Manufacturing large components is extremely challenging. So far, it has been based on engineering principles. A great deal of empirical know-how is required for every new application, leading to long lead times and high cost for new applications and materials. These are ever-varying and numerous, in light of the heterogeneity of the end-users mix. Therefore, there is an urgent need to develop a science-based understanding of DED processing. This is key to exploit its full potential and enable the industrial pick-up its merits. Such potential could be increased by combining more than one process: E.g. an arc and a laser could be coupled into one symbiotic machine, generating a multiple energy source configuration.
Our vision is to radically transform large area metal additive manufacturing by pioneering:
- New high build-rate wire based DED with greater precision of shape and microstructure;
- Production of net-shape large-scale engineering structures, at low cost;
- Guaranteed 'right-first-time' homogeneous or tailored high performance properties and structural integrity.
Four universities (Cranfield U., U. of Manchester, Strathclyde U., and Coventry U.) have joined forces to deliver this ambitious research programme over five years with a budget of £7M. The research programme has also 17 industrial partners (end users and from supply chain) and 2 research centres.
The NEWAM programme will tackle four main challenges:
1. NEWAM's engine room.
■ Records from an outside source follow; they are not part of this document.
Simulation summary

- InSbSnTe4, sheet: vdW-DF (remark: doubtful) electron affinity 4.3 eV
- Ba3Sc4O9 in R-3: PBEsol density 5.388 g/cm³, mean distance to the nearest neighbour 2.185 Å, lattice constant a 5.757 Å, lattice constant c 23.70 Å, mean distance from the Sc site to its first shell of neighbours 2.107 Å
- Cr2ZnN in P63/mmc: HSE06 (remark: without LO-TO splitting) highest zone-center phonon frequency 626 cm-1
- hexagonal uranium cobalt germanide (UCo6Ge6) in P6/mmm: PBEsol lattice constant a 5.024 Å, lattice constant c 7.806 Å, density 9.997 g/cm³, mean distance to the nearest neighbour 2.444 Å
- monoclinic silver tantalum oxide (AgTaO3) in C2/m, at 1.5 GPa: r2SCAN-L hole mass (harmonic mean over directions) 1.395 m_e
- wurtz-stannite FeCu2SiS4, spins parallel: PBEsol+U net magnetic moment 0.5 μB/atom
- tetragonal intermetallic Ta4Re3 in I4/mmm: MS-B86bl density of states within about 0.2 eV of the Fermi level 0.207 states/eV per atom
- rhombohedral SnCd4Se2Te3 in R-3m, on the lattice of Pb4SnSe2Te3: WC (remark: doubtful) density of states within about 0.2 eV of the Fermi level 0.336 states/eV per atom
- trigonal GeTiS2Te2 in P-3m1: BEEF-vdW density of states within about 0.2 eV of the Fermi level 0.359 states/eV per atom
- Sc9Pd11 in I4/m, at 4 GPa: PBEsol density of states within about 0.4 eV of the Fermi level 0.625 states/eV per atom
- cubic barium silicide (BaSi2) in P4_332, -1.5% biaxial strain in the (001) plane: r2SCAN lowest optical phonon at the zone centre (negative if imaginary) 60.37 cm⁻¹
- Pt2Ni3B2 in C2/m, at 3 GPa: LDA (VWN) density of states within about 0.2 eV of the Fermi level 0.481 states/eV per atom
- rhombohedral intermetallic Nb3Ru2Mo2 in R-3m: BEEF-vdW theoretical band gap 0.0 eV
- IrB in P-6m2: PBEsol theoretical band gap 0.0 eV
- Mg3CdWO6 in R3m: PET-OMat-S (machine-learned potential) elastic constant C44 27.83 GPa, Poisson's ratio (Hill average) 0.374, longitudinal speed of sound in a polycrystal 5.366 km/s, transverse speed of sound in a polycrystal 2.409 km/s, elastic Debye temperature 341.2 K
- Mn2AlB2 MAB phase in Cmmm, +2.4% biaxial strain in the (100) plane: optB88-vdW theoretical band gap 0.0 eV; vs experiment: unstrained Mn2AlB2 (Cmmm): band gap 0 eV (metallic, no gap)
- trigonal NiCs2TeO6 in P-3m1, at 16 GPa: HSE06 change in volume -23.56 %
- Sr2Cu2O5 in Pbam: HSEsol (remark: doubtful) theoretical smallest direct gap 0.745 eV
- triclinic ordered CuIn0.5Al0.5SSe in P1, at 4.5 GPa: PBEsol volume 20 Å³/atom
- triclinic C24H18N6 in P-1, at 0.5 GPa: r2SCAN+D3(BJ) (remark: without LO-TO splitting) highest zone-center phonon frequency 3296 cm-1
- PuGe2 in C2/c, +1.5% uniaxial strain along [001]: MACE-MPA-0 (machine-learned potential) volume 22 Å³/atom; vs experiment: unstrained PuGe2 (I41/amd): volume 19.36 Å³/atom (diffraction)
- BN in P-6m2, +1% uniaxial strain along [1-100]: rev-vdW-DF2 volume 9 Å³/atom; vs experiment: unstrained BN (F-43m): volume 5.91 Å³/atom (diffraction)
- monoclinic Ga2AlCu4BS8 in C2, -1.5% biaxial strain in the (001) plane: GLLB-SC theoretical smallest direct gap 3.016 eV
- SrIr2P2 in I4/mmm, -1.5% uniaxial strain along [110]: HSE06 density of states within about 0.2 eV of the Fermi level 0.329 states/eV per atom, energy relative to the unstrained cell 4.324 meV/atom, uniaxial stress, positive in tension -5.079 GPa
- trigonal barium nickel oxide (BaNiO2) in P3_121, spins up-up-down: HSE06 net magnetic moment 0.2 μB/atom
- tetragonal vanadium ruthenium zinc silicide (V2Ru4ZnSi) in P4/nmm: MACE-MPA-0 (machine-learned potential) volume 13 Å³/atom
- hexagonal intermetallic K2In in P6/mmm: LAK formation energy -0.1 eV/atom
- orthorhombic calcium tin oxide (Ca2SnO4) in Pbam, +1.5% biaxial strain in the (010) plane: PBEsol energy relative to the unstrained cell 3.670 meV/atom, mean in-plane stress, positive in tension 3.153 GPa
- vacancy-ordered double perovskite Rb2SeBr6, +1.2% uniaxial strain along [111]: TASK hole mass (harmonic mean over directions) 2.255 m_e
- tetragonal intermetallic Zr2Sn in P4/nmm, on the lattice of Zr2Ge: PET-MAD-S 1.6 (machine-learned potential) shear modulus (Hill average) 30.23 GPa, Young's modulus (Hill average) 85.15 GPa, elastic constant C11 164.0 GPa, elastic constant C12 158.8 GPa, elastic constant C13 118.1 GPa, elastic constant C33 293.0 GPa
- Ba2Mg2Sb3 in C2/m, +1% uniaxial strain along [001]: HSE06 theoretical smallest direct gap 0.798 eV, energy relative to the unstrained cell 0.643 meV/atom, uniaxial stress, positive in tension 0.620 GPa
- orthorhombic yttrium manganese iron silicide (YMnFeSi2) in F222, at 12 GPa: LDA density of states within about 0.4 eV of the Fermi level 0.854 states/eV per atom, spin polarisation near the Fermi level -25.67 %, largest spin moment on one atom 1.506 μB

New wire-based DED processes with two primary aims: simultaneous high build rate with precision net-shape deposition (no finishing process required) and independent thermal control from deposition shape, using active thermal profile management.
2. NEWAM's design room: new wire compositions tailored to the newly available thermal process regimes, and capable of producing properties better than the equivalent forged alloys. It will also provide crucial information regarding the formation and criticality of defects.
3. NEWAM's modelling room: key fundamental science and understanding, using advanced process and material modelling and state-of-the-art high efficiency techniques. Physics-based thermal and fluid-flow models, as well as microstructural and mechanical models will be developed and implemented.
4. NEWAM's quality room: physics-based framework for guaranteed mechanical properties and structural integrity in as-built components, including the development of in-process non-destructive evaluation techniques.